A few basic shortcuts and commands I have picked up over the years that have helped me become more efficient when working in a *nix shell.

The shortcuts and commands in this post should work with both bash and zsh.

Moving

CTRL-a

Move to the beginning of line.

CTRL-e

Move to the end of line.

Searching

CTRL-r

This will let you search through the history of commands you have entered. The phrase you search for doesn’t have to be in beginning of the command your looking for, so you can search for commands by entering arguments or filenames. If the first match you get is not the command your looking for just hit CTRL-r again and will move to the previous match.

This is very useful if you do a lot of logging in and out of servers by SSH; just hit CTRL-r, start typing a part of the hostname or username, hit ENTER and bang - you’re connecting to the server.

Backgrounding

CTRL-z

This will bring the current application running in the shell to the background. To bring back the backgrounded application use the command fg.

I use this a lot when I am working in vim and need to do a few shell commands, much faster than splitting the window or opening up a new tab.

Repeating

$ !!

Use the !! command to repeat the last command you ran, just like doing up-arrow + enter on the keyboard.
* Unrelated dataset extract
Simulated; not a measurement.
{"formula": "K2HgSnS4", "space_group": "C2", "property": "refractive index and optical absorption", "method": {"name": "r²SCAN+rVV10 by independent particles, moved to HSE06's gap, without excitons, local fields, phonons or spin–orbit coupling", "program": "dft", "known_error": "In our tests on 54 crystals with direct gaps over 1.2 eV, it missed the refractive index measured below the gap by 3% on average, while Abbe numbers were about a quarter too high, and absorption near the edge was often only half the measured."}, "notes": ["If p, d or f levels of Hg form a band edge, spin–orbit coupling mixes them, which can shrink the spread between polarisations.", "The onsets share the error of HSE06's gap. In our tests on 150 semiconductors to which it gave 1 to 4 eV, HSE06 missed the measured gap by 0.3 eV on average, and was up to about 1 eV too narrow in ionic ones.", "The remaining notes are on the crystal's structure and ground state.", "The gap in r²SCAN+rVV10 is typically 20 to 30% too narrow, by our tests."], "caution": "The crystal's structure or ground state is in some doubt; see the notes after the results.", "values": {"refractive_index_at_long_wavelengths": 2.21, "electronic_permittivity": 4.89, "refractive_index_at_589_nm": 2.33, "refractive_index_at_589_nm_by_polarisation": {"along b": 2.21, "at 18° from a": 2.3, "at 23° from c": 2.48}, "birefringence_at_long_wavelengths": 0.246, "birefringence_at_589_nm": 0.268, "abbe_number": 13, "onset_of_direct_absorption_at_1_per_μm_eV": 3.16, "onset_above_band_gap_eV": 0.41, "onset_of_direct_absorption_at_10_per_μm_eV": 3.66, "direct_absorption_at_589_nm_per_μm": 0, "efficiency_of_an_ideal_solar_cell_0.5_μm_thick_by_direct_absorption_percent": 2.8}, "structure": {"cell": {"a": 10.028, "b": 8.084, "c": 7.061, "beta": 131.51}, "sites": [["K", "2a", 0, 0, 0], ["K", "2b", 0, 0.8764, 0.5], ["Hg", "2a", 0, 0.5371, 0], ["Sn", "2b", 0, 0.3649, 0.5], ["S", "4c", 0.1685, 0.5462, 0.4454], ["S", "4c", 0.2023, 0.2273, 0.8935]], "relaxed_in": "r²SCAN+rVV10", "starting_structure": "a calculated one from the Alexandria database"}, "ground_state": {"method": "r²SCAN+rVV10", "program": "dft", "energy_above_hull_meV_per_atom": 0, "magnetic_order": "none"}, "notes_on_the_results": {"notes": ["Every transition is moved up by 0.61 eV, which makes the least direct gap 3.05 eV, as in HSE06. The band gap in HSE06 is 2.75 eV, and without phonons nothing is absorbed between the two.", "The transition across r²SCAN+rVV10's least direct gap, at Γ, is allowed: its Kane energy 2|p|²/m is 1.19 eV, as a mean over polarisations.", "Some polarisation reaches 1 per μm at 3.07 eV, and at 3.60 eV all of them do, a spread of 0.53 eV. The first polarisation lies along b and the last at 52° from c, 90° apart.", "Up to 10 eV, the mean ε₂, smoothed by 0.1 eV, has peaks of 4.5 at 4.1 eV and 8.7 at 6.0 eV.", "Sunlight (AM1.5G) offers 3.5 mA/cm² above the band gap of 2.75 eV, of which a film 500 nm thick on a mirror, with no reflection at its front, absorbs 1.2 by direct transitions. With only the radiative loss of a perfect absorber with that gap, a film's efficiency would be 2.8%.", "The remaining notes are on the crystal's structure and ground state.", "The crystal's relaxation moved far from the starting structure."]}, "run_times": {"this_property": ["HSE06 single point with band energies (8 atoms, 45 k-points, bands at 5 k-points): 24 s on 16 vCPUs (Intel Xeon).", "r²SCAN+rVV10 single point with independent-particle optics (8 atoms, 100 k-points, 77 bands, k·p interpolation between the k-points): 36 s on 4 vCPUs (AMD EPYC).", "r²SCAN+rVV10 single point with independent-particle optics (8 atoms, 100 k-points, 1 k-point for the optics, 15 empty bands): 58 s on 4 vCPUs (Intel Xeon).", "Together these used 13 vCPU-minutes."]}}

I am using this by binding !!\n to a convenient key combination so I don’t have to move over the arrow keys to repeat the last command. You can easily create key combinations for stuff like this in iTerm2 by opening Preferences > Profiles > Keys and adding a shortcut with action set to ”Send Text” and ”!!\n”.

$ !ssh

This will repeat the most recent command you entered that started with ”ssh”.

If you are using oh-my-zsh this won’t work by default, to enable you have to remove the line that says setopt hist_verify in ~/.oh-my-zsh/lib/history.zsh.

Chaining

$ a-long-running-command && command-depending-on-the-first-one

Your can chain commands by putting them on the same line and using either ; or && to separate them. The problem with ; is that it will run all the commands no matter what happens and the great thing with && is that it will stop if one of the commands fail.

This is really useful when you are working with tasks that will take some time to finish and is dependent of each others success. To illustrate:

$ mkdir hello
$ mkdir hello && echo "I created hello"    
mkdir: hello: File exists
$

Opening

$ open .
$ open image.jpg

On Mac OS X there is a command called open, you can use this to open up a directory or a file like it would have happened if you had double clicked on it in the Finder.

Notes

Most of the shortcuts in the shell are made possible by the great GNU Readline Library, this library is used in many other shell applications which makes the shortcuts available in those as well.

There are of course loads of more short cuts and useful commands to learn. Bash has been around for over 20 years so there has been a few people documenting the features. For example Wikipedia is pretty good starting point for the different keyboard short cuts available in bash.

If you are a Vim user you will probably like vi mode for your shell. With this you can use the commands you know from vim to edit the command line.